● **Work request**:
Each line below has to be output exactly, from first to last.

● **Data shown**:
▬▬▬▬▬▬▬▬▬▬

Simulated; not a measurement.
{"formula": "Ag2GeSiTe4", "space_group": "Fmm2", "property": "effective masses", "method": {"name": "r²SCAN+rVV10 without spin–orbit coupling or phonons, as the bare bands' conductivity masses, averaged over each edge's carriers at 300 K", "program": "The DFT code and BoltzTraP2 26.3.1"}, "notes": ["A carrier's mass is the harmonic mean over directions.", "The distance to the next band is the least at one k-point, among the states within 0.1 eV of the edge.", "Spin–orbit coupling on its heavy atoms can change the masses markedly.", "Coordinates of k are in the reciprocal axes of the conventional cell.", "The remaining notes are on the crystal's structure and ground state.", "The ground state's two gaps alone don't show whether spin–orbit coupling has inverted the bands.", "r²SCAN+rVV10 puts Cu's and Ag's filled d levels too high, so such a compound's gap is typically 0.6 to 1.1 eV too narrow, and can close."], "caution": "Some of these results are doubtful; see the notes after them.", "structure": {"cell": {"a": 8.201, "b": 9.843, "c": 11.857}, "sites": [["Ag", "8b", 0.25, 0.25, 0], ["Ge", "4a", 0, 0, 0.2319], ["Si", "4a", 0, 0, 0.7604], ["Te", "8c", 0, 0.2222, 0.6589], ["Te", "8d", 0.2497, 0, 0.8922]], "relaxed_in": "r²SCAN+rVV10", "starting_structure": "a calculated one from the Alexandria database"}, "values": {"electron_mass_mₑ": 0.23, "electron_masses_by_direction_mₑ": {"along a": 0.15, "along b": 0.29, "along c": 0.38}, "electron_density_of_states_mass_mₑ": 0.24, "effective_density_of_conduction_states_at_300_K_per_cm3": 3e+18, "conduction_bottom_at": "zone-boundary point k = (1, 0, 0)", "distance_to_the_next_conduction_band_eV": 2.02, "hole_mass_mₑ": 0.4, "hole_masses_by_direction_mₑ": {"along a": 0.18, "along c": 0.66, "along b": 2.4}, "hole_density_of_states_mass_mₑ": 0.65, "effective_density_of_valence_states_at_300_K_per_cm3": 1.3e+19, "valence_top_at": "Γ", "distance_to_the_next_valence_band_eV": 0.63}, "ground_state": {"method": "r²SCAN+rVV10", "program": "dft", "energy_above_hull_meV_per_atom": 72, "magnetic_order": "none"}, "notes_on_the_results": {"notes": ["The gap of these bands, 0.14 eV, is well under HSE06's with spin–orbit coupling, 0.42, so a light band's mass is probably too light."], "on_the_method": {"known_error": "These bands' gap is far from HSE06's, which our tests don't cover, and a light band's mass can then be off by a factor of two or more."}}, "run_times": {"this_property": ["r²SCAN+rVV10 single point with band energies (8 atoms, 96 k-points, bands at 48 k-points): 28 s on 4 vCPUs (AMD EPYC).", "r²SCAN+rVV10 single point with band energies, 5 runs (8 atoms, 96 k-points): from 17 s (bands at 320 k-points) to 28 s (bands at 265 k-points) on 16 vCPUs (AMD EPYC), summing to 1.9 min.", "BoltzTraP2, band interpolation and Boltzmann transport (8 atoms, 3 bands, 768 irreducible k-points): 21 s on 4 vCPUs (AMD EPYC).", "Together these used 33 vCPU-minutes."]}}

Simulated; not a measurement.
{"formula": "Ba2ZrS4", "space_group": "I4/mmm", "property": "relaxed structure and ground state", "method": {"name": "r²SCAN-L", "program": "VASP 6.6.1", "in_general": "The crystal is relaxed with density functional theory in VASP, a plane-wave PAW code, using r²SCAN-L, a meta-GGA functional that takes the density's Laplacian in place of the orbitals' kinetic energy, with spin. DFT starts from a learned potential's guess (PET-MAD or PET-OMat) where that lies near the starting structure, and from the starting structure too where the guess goes far. A few collinear magnetic orders are tried wherever a moment survives, and the relaxation keeps the starting symmetry unless such an order lowers it. All this is at 0 K, for perfectly ordered crystals, without zero-point energy, spin–orbit coupling, a Hubbard U or long-range dispersion forces. VASP gives the energies, forces and stresses, and our own optimiser moves the atoms and the cell, with the stress corrected for the finite cutoff. With moments it converges badly in VASP at these settings. In our tests on 16 small magnets a tenth of its runs failed, and only four crystals had a result after four or more hours on 16 CPUs. Four elements that it doesn't take here converged in it to energies that seem too low by over 0.1 eV per atom, and a compound could do the same.", "caveats": ["In our tests this functional took one or more elements, which it isn't run on, to energies that seem too low by over 0.1 eV per atom. A compound could do the same."]}, "values": {"volume_Å3_per_atom": 27.82, "density_g_per_cm3": 4.21, "formation_energy_eV_per_atom": -2.163, "band_gap_eV": 0.84, "least_direct_gap_eV": 1.01, "magnetic_order": "none"}, "structure": {"cell": {"a": 4.971, "c": 15.764}, "sites": [["Ba", "4e", 0, 0, 0.358], ["Zr", "2a", 0, 0, 0], ["S", "4c", 0, 0.5, 0], ["S", "4e", 0, 0, 0.1635]], "relaxed_in": "r²SCAN-L", "starting_structure": "a calculated one from the Materials Project", "before_relaxation": {"space_group": "I4/mmm", "cell": {"a": 4.989, "c": 15.881}, "sites": [["Ba", "4e", 0, 0, 0.3582], ["Zr", "2a", 0, 0, 0], ["S", "4c", 0, 0.5, 0], ["S", "4e", 0, 0, 0.1627]]}}, "notes_on_the_results": {"notes": ["Relaxed Ba₂ZrS₄: space group I4/mmm, 7 atoms in the primitive cell, 27.82 Å³ per atom, 4.21 g/cm³", "Neighbours: Ba has 9 S (1 at 3.07, 4 at 3.34 and 4 at 3.53 Å). Zr has 6 S (4 at 2.49 and 2 at 2.58 Å) [ZrS₆ octahedron]. S1 has 2 Zr at 2.49 Å (180° apart) and 4 Ba at 3.34 Å. S2 has 1 Zr at 2.58 Å and 5 Ba (1 at 3.07 and 4 at 3.53 Å).", "Formation energy: −2.163 eV per atom, from bcc Ba (space group Im-3m), hcp Zr (space group P6_3/mmc) and orthorhombic S₈ (space group Fddd).", "Magnetism: no moments survive from a start with parallel spins.", "Band gap (r²SCAN-L): 0.84 eV, indirect, from the zone-boundary point k = (0.5, 0.5, 0) to Γ. The least direct gap is 1.01 eV, at Γ. Here k is in the reciprocal axes of the conventional cell."]}, "run_times": {"this_calculation": ["VASP, r²SCAN-L single point, 3 runs (7 atoms): from 91 s (100 k-points) to 3.2 min (32 k-points, spin-polarised, light settings) on 4 vCPUs (AMD EPYC), summing to 6.7 min.", "The learned potential PET-OMat, finite-difference Hessian to precondition DFT's relaxation (7 atoms): 8 s on 4 vCPUs (AMD EPYC).", "VASP, r²SCAN-L relaxation (7 atoms, 75 k-points, 3 steps): 2.5 min on 4 vCPUs (AMD EPYC).", "VASP, r²SCAN-L single point with band energies (7 atoms, 100 k-points, bands at 73 k-points): 2.6 min on 4 vCPUs (AMD EPYC).", "Together these used 48 vCPU-minutes."]}}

▬▬▬▬▬▬▬▬▬▬

● **Reply to the task**:
Simulated; not a measurement.
{"formula": "Ag2GeSiTe4", "space_group": "Fmm2", "property": "effective masses", "method": {"name": "r²SCAN+rVV10 without spin–orbit coupling or phonons, as the bare bands' conductivity masses, averaged over each edge's carriers at 300 K", "program": "The DFT code and BoltzTraP2 26.3.1"}, "notes": ["A carrier's mass is the harmonic mean over directions.", "The distance to the next band is the least at one k-point, among the states within 0.1 eV of the edge.", "Spin–orbit coupling on its heavy atoms can change the masses markedly.", "Coordinates of k are in the reciprocal axes of the conventional cell.", "The remaining notes are on the crystal's structure and ground state.", "The ground state's two gaps alone don't show whether spin–orbit coupling has inverted the bands.", "r²SCAN+rVV10 puts Cu's and Ag's filled d levels too high, so such a compound's gap is typically 0.6 to 1.1 eV too narrow, and can close."], "caution": "Some of these results are doubtful; see the notes after them.", "structure": {"cell": {"a": 8.201, "b": 9.843, "c": 11.857}, "sites": [["Ag", "8b", 0.25, 0.25, 0], ["Ge", "4a", 0, 0, 0.2319], ["Si", "4a", 0, 0, 0.7604], ["Te", "8c", 0, 0.2222, 0.6589], ["Te", "8d", 0.2497, 0, 0.8922]], "relaxed_in": "r²SCAN+rVV10", "starting_structure": "a calculated one from the Alexandria database"}, "values": {"electron_mass_mₑ": 0.23, "electron_masses_by_direction_mₑ": {"along a": 0.15, "along b": 0.29, "along c": 0.38}, "electron_density_of_states_mass_mₑ": 0.24, "effective_density_of_conduction_states_at_300_K_per_cm3": 3e+18, "conduction_bottom_at": "zone-boundary point k = (1, 0, 0)", "distance_to_the_next_conduction_band_eV": 2.02, "hole_mass_mₑ": 0.4, "hole_masses_by_direction_mₑ": {"along a": 0.18, "along c": 0.66, "along b": 2.4}, "hole_density_of_states_mass_mₑ": 0.65, "effective_density_of_valence_states_at_300_K_per_cm3": 1.3e+19, "valence_top_at": "Γ", "distance_to_the_next_valence_band_eV": 0.63}, "ground_state": {"method": "r²SCAN+rVV10", "program": "dft", "energy_above_hull_meV_per_atom": 72, "magnetic_order": "none"}, "notes_on_the_results": {"notes": ["The gap of these bands, 0.14 eV, is well under HSE06's with spin–orbit coupling, 0.42, so a light band's mass is probably too light."], "on_the_method": {"known_error": "These bands' gap is far from HSE06's, which our tests don't cover, and a light band's mass can then be off by a factor of two or more."}}, "run_times": {"this_property": ["r²SCAN+rVV10 single point with band energies (8 atoms, 96 k-points, bands at 48 k-points): 28 s on 4 vCPUs (AMD EPYC).", "r²SCAN+rVV10 single point with band energies, 5 runs (8 atoms, 96 k-points): from 17 s (bands at 320 k-points) to 28 s (bands at 265 k-points) on 16 vCPUs (AMD EPYC), summing to 1.9 min.", "BoltzTraP2, band interpolation and Boltzmann transport (8 atoms, 3 bands, 768 irreducible k-points): 21 s on 4 vCPUs (AMD EPYC).", "Together these used 33 vCPU-minutes."]}}

Simulated; not a measurement.
{"formula": "Ba2ZrS4", "space_group": "I4/mmm", "property": "relaxed structure and ground state", "method": {"name": "r²SCAN-L", "program": "VASP 6.6.1", "in_general": "The crystal is relaxed with density functional theory in VASP, a plane-wave PAW code, using r²SCAN-L, a meta-GGA functional that takes the density's Laplacian in place of the orbitals' kinetic energy, with spin. DFT starts from a learned potential's guess (PET-MAD or PET-OMat) where that lies near the starting structure, and from the starting structure too where the guess goes far. A few collinear magnetic orders are tried wherever a moment survives, and the relaxation keeps the starting symmetry unless such an order lowers it. All this is at 0 K, for perfectly ordered crystals, without zero-point energy, spin–orbit coupling, a Hubbard U or long-range dispersion forces. VASP gives the energies, forces and stresses, and our own optimiser moves the atoms and the cell, with the stress corrected for the finite cutoff. With moments it converges badly in VASP at these settings. In our tests on 16 small magnets a tenth of its runs failed, and only four crystals had a result after four or more hours on 16 CPUs. Four elements that it doesn't take here converged in it to energies that seem too low by over 0.1 eV per atom, and a compound could do the same.", "caveats": ["In our tests this functional took one or more elements, which it isn't run on, to energies that seem too low by over 0.1 eV per atom. A compound could do the same."]}, "values": {"volume_Å3_per_atom": 27.82, "density_g_per_cm3": 4.21, "formation_energy_eV_per_atom": -2.163, "band_gap_eV": 0.84, "least_direct_gap_eV": 1.01, "magnetic_order": "none"}, "structure": {"cell": {"a": 4.971, "c": 15.764}, "sites": [["Ba", "4e", 0, 0, 0.358], ["Zr", "2a", 0, 0, 0], ["S", "4c", 0, 0.5, 0], ["S", "4e", 0, 0, 0.1635]], "relaxed_in": "r²SCAN-L", "starting_structure": "a calculated one from the Materials Project", "before_relaxation": {"space_group": "I4/mmm", "cell": {"a": 4.989, "c": 15.881}, "sites": [["Ba", "4e", 0, 0, 0.3582], ["Zr", "2a", 0, 0, 0], ["S", "4c", 0, 0.5, 0], ["S", "4e", 0, 0, 0.1627]]}}, "notes_on_the_results": {"notes": ["Relaxed Ba₂ZrS₄: space group I4/mmm, 7 atoms in the primitive cell, 27.82 Å³ per atom, 4.21 g/cm³", "Neighbours: Ba has 9 S (1 at 3.07, 4 at 3.34 and 4 at 3.53 Å). Zr has 6 S (4 at 2.49 and 2 at 2.58 Å) [ZrS₆ octahedron]. S1 has 2 Zr at 2.49 Å (180° apart) and 4 Ba at 3.34 Å. S2 has 1 Zr at 2.58 Å and 5 Ba (1 at 3.07 and 4 at 3.53 Å).", "Formation energy: −2.163 eV per atom, from bcc Ba (space group Im-3m), hcp Zr (space group P6_3/mmc) and orthorhombic S₈ (space group Fddd).", "Magnetism: no moments survive from a start with parallel spins.", "Band gap (r²SCAN-L): 0.84 eV, indirect, from the zone-boundary point k = (0.5, 0.5, 0) to Γ. The least direct gap is 1.01 eV, at Γ. Here k is in the reciprocal axes of the conventional cell."]}, "run_times": {"this_calculation": ["VASP, r²SCAN-L single point, 3 runs (7 atoms): from 91 s (100 k-points) to 3.2 min (32 k-points, spin-polarised, light settings) on 4 vCPUs (AMD EPYC), summing to 6.7 min.", "The learned potential PET-OMat, finite-difference Hessian to precondition DFT's relaxation (7 atoms): 8 s on 4 vCPUs (AMD EPYC).", "VASP, r²SCAN-L relaxation (7 atoms, 75 k-points, 3 steps): 2.5 min on 4 vCPUs (AMD EPYC).", "VASP, r²SCAN-L single point with band energies (7 atoms, 100 k-points, bands at 73 k-points): 2.6 min on 4 vCPUs (AMD EPYC).", "Together these used 48 vCPU-minutes."]}}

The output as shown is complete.